A visiting site team for the Accrediting Council on Education in Journalism and Mass Communications has recommended full re-accreditation for Hampton University’s Scripps Howard School of Journalism and Communications, the school announced on Friday. It follows a protracted battle over the “provisional” accreditation the school received last year.

The Hampton announcement came after a Tuesday visit from the site team, whose recommendations are to be reviewed by an accrediting committee and then voted on by the full council in May.

“This decision to re-accredit our program reinforces our determination to continue the excellence we have achieved in a very short period of time,” Tony Brown, dean of the Scripps Howard School, said in the news release. A story on the development appeared Thursday in the local newspaper, the Daily Press of Newport News, Va.

The decision by Hampton to disclose the site team’s recommendation so soon after the visit stood in marked contrast to the stance it took last year, when President William R. Harvey and Brown angrily denounced the disclosure of that year’s recommendation to flunk the school on two of the nine standards.

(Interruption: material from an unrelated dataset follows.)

[HSE06 hybrid DFT] LiCu2AsS4 (I-42m, #121): calculated least direct gap = 2.02 eV, calculated band gap with spin-orbit coupling = 1.93 eV, density = 3.66 g/cm³, energy above competing phases = -6 meV/atom
[r2SCAN meta-GGA] KBaSnNbO6 (P4/nmm, #129): calculated band gap = 3.87 eV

compound	system	theory	remark	Franck–Condon level for -2 → -1 above the valence band top of 4H-SiC [eV]	relaxation energy after the vertical transition from charge -2 to -1 [eV]	configuration-coordinate difference ΔQ between the -1 and -2 charge states [amu^½ Å]
C on Si's site near the interface of nitrided SiO2 on 4H-SiC(11-20)	2.3 Å into the 4H-SiC from interface 2, at a site bonded to 3 C + 1 N	HSE06 hybrid DFT	one site in one model; one charge is only metastable; this method missed its lab check	2.44	0.90	1.3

“All institutions that are audited by ACEJMC are promised a process in which the visiting site team’s recommendations are just a preliminary step,” Harvey wrote then. “The school, according to the rules, is guaranteed the opportunity to respond to the team’s recommendations before they are submitted to the ACEJMC. Instead of a fair process, Hampton University got a rush to judgment. A preliminary team recommendation was announced in the media two days after the team left our school.”

The school used the disclosure, made in this column, as a basis for its successful appeal, which led to the new accreditation visit.

This time, the head of the site team, Journalism Dean Will Norton of the University of Nebraska – Lincoln, would not confirm even that Hampton had passed its muster. “I’m not going to say anything,” he said, “because I’m not supposed to. I don’t want to jeopardize anything.”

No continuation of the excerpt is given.